Using a subset of collected data

athommandram · January 20, 2022, 2:35am

I’m working on an audio classification project and used the data uploader on the web to upload my entire dataset. This ended up being a huge amount of data which was causing issues during the MFCC feature generation, the error message saying I should increase the window increase to reduce the number of windows. I played around with that setting until the error went away but I was wondering if there was a way to only use a subset of the uploaded data. I am not sure yet how much data is actually required and instead of uploading a bit, testing, then uploading more, etc it would be convenient if I could upload everything but choose only to use pieces.

I noticed there is a feature to enable/disable a sample. And I can use the filters and select multiple items features in the Data acquisition page to select several samples and disable them. But is there a way to select n samples randomly to disable them?

athommandram · January 20, 2022, 2:42am

Well this is embarrassing, but I think I may have answered my own question in a few minutes just by searching the API reference.

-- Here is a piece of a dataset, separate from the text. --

Relaxed structures: BaScAgSe3

Biaxial strain was applied to BaScAgSe3 in the (001) plane. Positive strain is tensile. Indices refer to the conventional cell of the ordered crystal (P21/m). The atoms and the rest of the lattice relaxed, so that the only stress is the imposed one.

BaScAgSe3 (P21/m), relaxed in r2SCAN (VASP):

I discovered the batch disable endpoint:
https://docs.edgeimpulse.com/reference/batchdisable

It takes a list of ids and disables them. So if i combine that with the list samples endpoint:
https://docs.edgeimpulse.com/reference/listsamples

I can get my full list of sample ids, do whatever random selection I want from them and batch disable them. I think this is pretty much what I imagined (although now I’m not sure this is really needed since I guess increasing the ‘window increase’ is essentially using a subset of the data in an evenly distributed manner anyway)